I have no idea how we square this circle. I suspect the best option is to reduce the population and reduce consumption but no one is brave enough to bring those discussions to the table as pushing birth control makes you sound like a fascist with all the religious groups will up in arms, and reducing consumption interferes with the capitalist system and would threaten the super rich.


Pole Sitter
All very well FB , but at the present but CO2 is also a problem with fossil fuels and we are taxed to reduce it, however despite the levels increasing as yet no one has yet stated it is upsetting the atmosphere, only global warming. I would assume that if deforestation continues then the removal of CO2 would decrease and the increase in oxygen from hydrogen fuelled vehicles will offset this, the attention seems to be based on cars and light commercial vehicles, aircraft and ships will continue to use fossil fuels. My suspicion is that even the youngest member of this forum will not see the end of fossil fuels for some forms of transport or generation of power before their demise.


Not my cup of cake
Valued Member
Dartman CO2 is part of the problem, but government and regulators are looking at whole host of different atmospheric emissions; VOC's, methane, NH3, fugitive emissions, aerosols from factories, in fact just about anything which goes up in the air. This is from a global warming perspective and human health (PM2.5's and PM10's which cause issues in the lung - this is why log burners are to be banned).

This link will take you to the Clean Air Strategy - Clean Air Strategy 2019

I agree that we will always use hydrocarbons.

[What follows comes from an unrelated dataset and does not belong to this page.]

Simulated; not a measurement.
{"formula": "SrNi4Si2", "space_group": "I4/mcm", "property": "Bader charges", "method": {"name": "r²SCAN, with Bader's analysis of the density", "program": "our DFT code", "known_error": "In our tests on over 100 crystals, our DFT code's and VASP's mean charges of an element differed by 0.01 e in the median, and by about 0.3 e at most, in perchlorates, where our DFT code's match a calculation with all the electrons."}, "notes": ["A Bader charge is not an oxidation state: in a salt it's usually smaller, and in an alloy it also counts how the atoms share the space.", "Our own script averages the atoms' charges, and gives any maximum of the density on a bond between two like atoms of a non-metal or metalloid to those atoms.", "Electrons between the atoms, as in an electride, count as an atom's unless the density has a maximum there."], "values": {"mean_charges_e": {"Sr": 1.31, "Ni": -0.33, "Si": 0.01}, "mean_basin_volumes_Å3": {"Sr": 16.5, "Ni": 12.7, "Si": 15.3}}, "structure": {"cell": {"a": 7.42, "c": 7.107}, "sites": [["Sr", "4a", 0, 0, 0.25], ["Ni", "16l", 0.1429, 0.6429, 0.1631], ["Si", "8h", 0.3499, 0.8499, 0]], "relaxed_in": "r²SCAN", "starting_structure": "a guess, made by putting other elements into another crystal's structure, and relaxing or resizing it with learned potentials"}, "ground_state": {"method": "r²SCAN", "program": "our DFT code", "energy_above_hull_meV_per_atom": 103, "magnetic_order": "none"}, "run_times": {"this_property": ["Our DFT code, r²SCAN single point with Bader charges (14 atoms, 8×8×8 k-mesh): 62 s on 4 vCPUs (Intel Xeon)."]}}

However, these can come from renewable resources, from waste products and even from the reprocessing of CO
2. In fact I am aware of work being done to use captured CO2 to produce ethanol, which could also be used as a fuel. The question there is whether the energy needed to convert the CO2 releases more than it uses or saves.

My comment about oxygen was about the potential for this to react with other atmospheric chemicals. A small change in the balance can lead to very significant effects in the atmosphere, even if only a few vehicles are converted to hydrogen. There are many unknowns here and what we will be doing is running a live experiment with our planet.

What is clear is that we need to stop burning and releasing hydrocarbons at the current levels, not just find renewable resources.


Too old to watch the Asian races live.
Electric cars aren't the answer since nobody has yet devised a means of dealing with the worn-out batteries. Recycling is VERY expensive and the lithium reclaimed via recycling costs many time more than lithium that is freshly mined. Unless the economics changes dramatically, going electric will mean absolutely huge numbers of batteries winding up in landfills and causing lots of contamination.